The XX Factor

Breast-Feeding Moms Can Be Robots Too

Women breast-feed their babies at the Hirshhorn Museum in Washington on Feb. 12, 2011 during a “nurse-in”

Photograph by Nicholas Kamm/AFP/Getty Images.

A post in the Atlantic by Jennie Rothenberg Gritz dredging up a 20-year-old cover story makes a very splendid corrective to the latest debate about attachment parenting. The founders of the method were not in fact William and Martha Sears—they are the popularizers. The brains behind the movement are psychologists Mary Ainsworth and John Bowlby, both of whom studied children with separation anxiety. Ainsworth and Bowlby were largely reacting to the ideas of 1950s psychologist John Watson who argued that “mother love is a dangerous instrument.”  

Bowlby in particular had the same sort of troubled childhood as the Sears’. He was raised by a society mother who paid no attention to him and a beloved nanny who left the family when he was 4. At 7 he was sent to boarding school, about which he said, “I wouldn’t send a dog away to boarding school at age 7.”

Nonetheless Ainsworth and Bowlby come up with an entirely more reasonable version of attachment parenting than the one promulgated by the Sears. Attachment parenting of late has become fairly prescriptive, and defined by certain actions, namely, breast-feeding, holding the baby all the time, and co-sleeping. When a baby cries a mother is supposed to rush to cuddle it; still more, she is supposed to want to rush to cuddle it. All other maternal instincts—such as the one to scream in frustration, to finish what one is writing, or to call the nanny—are unadvisable, in fact unnatural.

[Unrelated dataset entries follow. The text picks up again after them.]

hybrid DFT (HSE06) gives monoclinic Cu₂GeTe₃ (space group Cc) (remark: doubtful: it includes the strain energy of another functional's geometry) an energy relative to the ordered Imm2 structure of -0.746 meV per atom.

PET-MAD-S 1.6 (machine-learned potential) gives PdSi (space group Pm-3m) (at 3 GPa) an arithmetic mean of the Voigt and Reuss shear moduli of 31.48 GPa, a Hill-averaged Young's modulus of 89.13 GPa, a H − H(Pnma) of 287.9 meV per atom, a polycrystalline Poisson's ratio ν (Hill average) of 0.415, a polycrystalline P-wave velocity of 5.157 km s⁻¹ and a polycrystalline shear wave velocity of 1.961 km s⁻¹.

MACE-MPA-0 (machine-learned potential) gives SmNi3B2 (space group P6/mmm) (remark: doubtful: it relaxed to a cell whose proportions differ from the given one's by over 8%) a volume per atom of 11.5 Å³/atom.

DFT (r2SCAN) predicts that tetragonal Li₂KICl₂ (space group I-42m) has a volume per atom of 26.8 Å³/atom.

GFN1-xTB (tight binding) gives AgCuAuI2Br2 (space group Ama2) a polycrystalline P-wave velocity of 2.159 km s⁻¹, a polycrystalline shear wave velocity of 1.066 km s⁻¹ and a Debye temperature from elastic wave velocities of 112.3 K.

AM05+U predicts that rhombohedral gold copper oxide (AuCuO₂) (space group R-3m) has a computed energy band gap of 0.00 eV.

DD-RSH-CAM gives Pb2SiO4 (space group Pnma) (at 5 GPa) a computed energy band gap of 4.84 eV.

MACE-MPA-0 (machine-learned potential) gives orthorhombic hafnium titanium gallium oxide (HfTi₅Ga₂O₂) (space group Amm2) (remark: without LO-TO splitting) a top zone-centre optical mode of 428 cm⁻¹.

Calculated properties

GGA-PBE predicts that FeB-type HfSi in Pnma (-1% biaxial strain in the (001) plane) has a V/N of 16.9 Å³ per atom. Experimentally, unstrained HfSi (Pnma) has a volume of 16.97 Å³/atom (diffraction).
MACE-MPA-0 (machine-learned potential) gives MnNiAs2 in P-3m1 (-1.2% biaxial strain in the (0001) plane) (remark: not the ground state; doubtful: it relaxed to a cell whose proportions differ from the given one's by over 8%) a V/N of 15.3 Å³ per atom.
PET-OMat-S (machine-learned potential) gives Cu2PbO2 in C2/c a V/N of 15.5 Å³ per atom. When it is measured, the volume is 15.08 Å³/atom (diffraction).
GGA-PBEsol predicts that rock-salt SrO in Fm-3m has a V/N of 16.9 Å³ per atom. Experiment gives it a volume of 17.19 Å³/atom (298 K, diffraction).
MACE-MPA-0 (machine-learned potential) gives Mn₂Ta₂O₇ in Fd3̄m, no. 227 (remark: not the ground state) a V/N of 12.7 Å³ per atom.
AM05 gives Rh₃PtNi₂Al₆ in P4mm, no. 99 (-0.75% biaxial strain in the (001) plane) a V/N of 12.8 Å³ per atom.
LAK gives ordered Zr₀.₅Ti₀.₅O₂ in Cmmm, no. 65 (+2% uniaxial strain along [100]) a V/N of 12.0 Å³ per atom.
GFN1-xTB (tight binding) gives GaAl4P5 in Imm2 (at 0.5 GPa) a V/N of 21.5 Å³ per atom.
GGA-PBEsol gives AlCu in P4/mmm, no. 123 a V/N of 13.6 Å³ per atom. Measurements on AlCu (C2/m) find a volume of 14.03 Å³/atom (diffraction).
WC gives LiRhSc₂ in Fm3̄m, no. 225 a V/N of 17.2 Å³ per atom.
MACE-MPA-0 (machine-learned potential) predicts that Ru₂Si₅ in P4/mmm, no. 123 has a V/N of 14.9 Å³ per atom.
rev-vdW-DF2 predicts that 1T-PdSe₂ in P3̄m1, no. 164 has a V/N of 19.9 Å³ per atom. In the lab, PdSe2 (Pbca) shows a volume of 21.20 Å³/atom (diffraction).
GGA-PBEsol predicts that LuScMn₄O₈ in C2/m, no. 12 (remark: not the ground state) has a V/N of 11.9 Å³ per atom.
LDA gives GeBiSbS4 in R3m a V/N of 22.1 Å³ per atom.
GGA-PBE predicts that CuZn₂InSe₄ in I4̄2m, no. 121 (at 1.5 GPa) has a V/N of 23.9 Å³ per atom.
SevenNet-l3i5 (machine-learned potential) gives BaSrHfSnO6 in P4/n a V/N of 14.3 Å³ per atom.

Computed values

When Na<sub>2</sub>BeF<sub>4</sub> [I4/m, #87] is calculated with r2SCAN, the atomic volume is 19 Å^3/atom. Experiment gives Na2BeF4 (P21/c) a volume of 12.51 Å³/atom (diffraction). We ran HSE06 on GaAlGeO5 [C2/m] and found that its calculated energy gap is 5.2 eV. We ran a fit to the RPA's screening (on r2SCAN's bands) on ThVN<sub>3</sub> [R3c, #161] and found that its reciprocal screening length is 1.49 Å⁻¹. When Zr<sub>2</sub>Rh [P6<sub>2</sub>22, #180] is calculated with PBEsol, the degree of current spin polarization (negative when minority-spin dominated) is 0.0 %.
Computed values

In2Al4P5Sb in P3m1, neutral Al vacancy (site 1 of 4), 36-atom cell, from the pure elements by GGA-PBEsol => formation energy 1.70 eV
Sc<sub>2</sub>Au<sub>4</sub>ZnGa in R-3m, (11-20) slab, film thickness 9.2 Å by HISS => density of states within about 0.2 eV of the Fermi level 0.434 states/eV per atom
Sc<sub>2</sub>Al<sub>3</sub>Ge<sub>2</sub> in C2/m, (100) slab, film thickness 9.6 Å by HISS => work function 3.99 eV
Sc<sub>3</sub>TiIr<sub>4</sub> in P4/mmm by r²SCAN => volume 16.2 Å³/atom
NbWMo<sub>2</sub> in Immm, (100) slab, film thickness 6.3 Å by r²SCAN => work function 4.03 eV
MgScZnIn in F-43m, (110) slab, film thickness 21.6 Å by r²SCAN => work function 4.18 eV
IrGaAl4 in I41/amd, (010) surface, 8.4 Å film by OFR2 => work function 4.45 eV
NaSnF<sub>2</sub>Cl in P2<sub>1</sub>/m by HSE (remark: doubtful) => hole mass (harmonic mean over directions) 1.494 m_e
vanadium dioxide(R), (100) slab, film thickness 11.3 Å by GGA-PBEsol => magnetic moment 0.33 μB/atom
TiPd<sub>2</sub>Au<sub>4</sub> in C2/m by HSE => density of states within about 0.4 eV of the Fermi level 0.371 states/eV per atom
Cr<sub>3</sub>Ir in Pm-3n, substitutional ruthenium impurity at the chromium site, sublattice concentration 1/24 by GGA-PBEsol => density of states within about 0.4 eV of the Fermi level 1.302 states/eV per atom
Hg2Zn3Se3Te2 in Cm by PET-OMAD-S (machine-learned potential) => bulk modulus 51 GPa
RuCu3Al8 in Pm-3m, neutral Al-on-Cu antisite, 24-atom cell by HISS => density of states within about 0.4 eV of the Fermi level 0.310 states/eV per atom
Fe2Pt2PdMn2Ni in C2/m by PBEsol+DMFT => largest lasting moment of a d shell in the paramagnet 3.575 μB, largest instantaneous moment of a d shell 3.734 μB
TaNbSi in Fmmm, (110) slab, film thickness 4.4 Å by GGA-PBEsol => surface energy 2.50 J/m2
Pd<sub>4</sub>Sn in Fdd2 by GGA-PBEsol (remark: without LO-TO splitting) => highest zone-center phonon 212 cm-1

Simulation summary

ZrS2 (R-3m) by hybrid DFT (HSE06) => theoretical bandgap energy 1.75 eV [observed: ZrS2 (P-3m1): band gap 1.68 eV (n-type)]
Ru9Pt (P-6m2), +3.6% [1-100]/[11-20] shear strain by DFT-PBEsol => theoretical bandgap energy 0.00 eV
RbZnAs (P6_3/mmc) by r²SCANh => theoretical bandgap energy 1.08 eV
CePd2Al3In5 (Cm), +1.5% (100) biaxial strain by HISS => theoretical bandgap energy 0.00 eV
HfNiSi3 (P2/m), -0.8% (100) biaxial strain by DFT (r2SCAN) => theoretical bandgap energy 0.00 eV
CsKIn2O2 (Cm) by DFT-PBEsol => theoretical bandgap energy 0.70 eV
MgGeO3 (R3) by hybrid DFT (HSE06) => theoretical bandgap energy 4.68 eV [observed: MgGeO3 (Pbca): optical gap 5.68 eV (polycrystal, 295 K, diffuse reflectance)]
BiS2 (C2/c) by DFT-PBEsol => theoretical bandgap energy 0.44 eV [observed: BiS2 (monoclinic high-pressure phase, C2/m): band gap 1.1 eV (powder, UV-Vis-NIR spectroscopy)]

So it was delightful to read this description from the old Atlantic story about attachment parenting in its infancy:

Questions like whether to breast-feed or bottle-feed, or at what age to introduce solid foods, though still important, no longer carry the same urgency. Attachment theory suggests that babies thrive emotionally because of the overall quality of the care they’ve experienced, not because of specific techniques. A bottle-fed baby whose mother is sensitively attuned will do better than a breastfed baby whose mother is mechanical and distant.